Loan impairment charges of $3.1 billion were 35% lower than in the first half 2012. The bank said it saw declines in the majority of its regions, but most notably in North America where the decrease reflected improvements in housing market conditions, the continued run-off of the US consumer and mortgage lending portfolio and lower delinquency levels. This was partly offset by an increase in impairment charges in Latin America.

Underlying revenues did increase by 4% to $33.3 billion, supported by growth in several key business areas. The commercial banking unit saw an increase in net fee income. Global banking and markets, which includes investment and transactional banking, saw revenues increase in financing, equity capital markets and credit. And the retail banking and wealth management divisions recorded growth in mortgage balances as well as wider spreads in HSBC’s home markets in the UK and Hong Kong, the bank said. A greater collaboration between its global businesses also helped, it added.
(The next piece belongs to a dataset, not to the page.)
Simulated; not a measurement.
{"formula": "Li4TeS", "space_group": "P4/mmm", "property": "effective masses", "method": {"name": "r²SCAN without spin–orbit coupling or phonons, as the bare bands' conductivity masses, averaged over each edge's carriers at 300 K", "program": "The DFT code and BoltzTraP2 26.3.1", "known_error": "In our tests against HSE06 with spin–orbit coupling, r²SCAN's mean masses were 8% off for the electrons of 12 semiconductors and 13% off for the holes of nine, which were mostly too light."}, "notes": ["A carrier's mass is the harmonic mean over directions.", "The distance to the next band is the least at one k-point, among the states within 0.1 eV of the edge.", "Spin–orbit coupling on its heavy atoms can change the masses markedly.", "Spin–orbit coupling splits a degenerate valence top, and can make the holes' density-of-states mass lighter.", "The remaining notes are on the crystal's structure and ground state.", "The gap in r²SCAN is typically 20 to 30% too narrow, by our tests.", "With spin–orbit coupling a gap in r²SCAN is usually too narrow, so it needn't be nearer the real one than the gap without."], "structure": {"cell": {"a": 4.295, "c": 6.191}, "sites": [["Li", "4i", 0, 0.5, 0.2735], ["Te", "1a", 0, 0, 0], ["S", "1d", 0.5, 0.5, 0.5]], "relaxed_in": "r²SCAN", "starting_structure": "a calculated one from the Alexandria database"}, "values": {"electron_mass_mₑ": 0.39, "electron_masses_by_direction_mₑ": {"in the ab plane": 0.4, "along c": 0.36}, "electron_density_of_states_mass_mₑ": 0.5, "effective_density_of_conduction_states_at_300_K_per_cm3": 8.9e+18, "conduction_bottom_at": "Γ", "distance_to_the_next_conduction_band_eV": 0.4, "hole_mass_mₑ": 0.76, "hole_masses_by_direction_mₑ": {"in the ab plane": 0.57, "along c": 2.5}, "hole_density_of_states_mass_mₑ": 5.1, "effective_density_of_valence_states_at_300_K_per_cm3": 2.9e+20, "valence_top_at": "Γ", "distance_to_the_next_valence_band_eV": 0.0}, "ground_state": {"method": "r²SCAN", "program": "dft", "energy_above_hull_meV_per_atom": 45, "magnetic_order": "none"}, "notes_on_the_results": {"notes": ["Two bands meet at the valence top, to within 5 meV."]}, "run_times": {"this_property": ["r²SCAN single point with band energies, 7 runs (6 atoms, 72 k-points): from 4 s (bands at 60 k-points) to 12 s (bands at 320 k-points) on 4 vCPUs, summing to 58 s.", "BoltzTraP2, band interpolation and Boltzmann transport (6 atoms, 5 bands, 730 irreducible k-points): 34 s on 4 vCPUs (AMD EPYC).", "Together these used 6.1 vCPU-minutes."]}}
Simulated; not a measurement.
{"formula": "Ba7SrPd3", "space_group": "Cm", "property": "Bader charges", "method": {"name": "r²SCAN+rVV10, with Bader's analysis of the density", "program": "our DFT code", "known_error": "In our tests on over 100 crystals, our DFT code's and VASP's mean charges of an element differed by 0.01 e in the median, and by about 0.3 e at most, in perchlorates, where our DFT code's match a calculation with all the electrons."}, "notes": ["Sites are numbered by element in the order of the structure's list, and are given only where an element's atoms differ by 0.05 e or more.", "A Bader charge is not an oxidation state: in a salt it's usually smaller, and in an alloy it also counts how the atoms share the space.", "Our own script averages the atoms' charges, and gives any maximum of the density on a bond between two like atoms of a non-metal or metalloid to those atoms.", "Electrons between the atoms, as in an electride, count as an atom's unless the density has a maximum there."], "structure": {"cell": {"a": 14.95, "b": 9.043, "c": 10.782, "beta": 133.63}, "sites": [["Ba", "2a", 0, 0, 0], ["Ba", "2a", 0.0715, 0, 0.6712], ["Ba", "2a", 0.5012, 0, 0.994], ["Ba", "4b", 0.253, 0.2445, 0.5054], ["Ba", "4b", 0.3178, 0.2429, 0.1626], ["Sr", "2a", 0.5618, 0, 0.6641], ["Pd", "2a", 0.2848, 0, 0.334], ["Pd", "4b", 0.0355, 0.2501, 0.8324]], "relaxed_in": "r²SCAN+rVV10", "starting_structure": "a calculated one from the Alexandria database"}, "values": {"mean_charges_e": {"Ba": 0.65, "Sr": 0.85, "Pd": -1.74}, "charges_of_unlike_sites_e": {"Ba1": 0.87, "Ba2": 0.63, "Ba3": 0.55, "Ba4": 0.63, "Ba5": 0.62}, "mean_basin_volumes_Å3": {"Ba": 50.0, "Sr": 40.4, "Pd": 43.9}, "electrons_outside_the_atoms_per_formula_unit": 0.2}, "ground_state": {"method": "r²SCAN+rVV10", "program": "our DFT code", "energy_above_hull_meV_per_atom": 8, "magnetic_order": "none"}, "notes_on_the_results": {"notes": ["The density has maxima away from the nuclei, whose 0.20 electrons per formula unit belong to no atom."]}, "run_times": {"this_property": ["Our DFT code, r²SCAN+rVV10 single point with Bader charges (11 atoms, 180 k-points): 40 s on 16 vCPUs (AMD EPYC)."]}}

That said, net interest income fell 8% to $17.8 billion.

The Hong Kong business posted a pretax profit of $4.2 billion, up 11.8% from the first half 2012, while the rest of Asia-Pacific saw its pretax profit grow by 15.7% to $5.1 billion. These two regions generated 65.8% of the profit. Europe accounted for 19.7% and North America for 4.7%.

Global banking and markets was the largest single business division in the first half, accounting for 40.7% of pre-tax profit after earnings increased by 13.4% to $5.7 billion. Retail banking and wealth management posted a 49% decline in profits to $3.3 billion and its contribution to the total earnings fell from 50.3% to 23.2%. The contribution from the commercial banking division also fell, from 34.8% to 29.4%, as the pretax profit declined by 6.7%.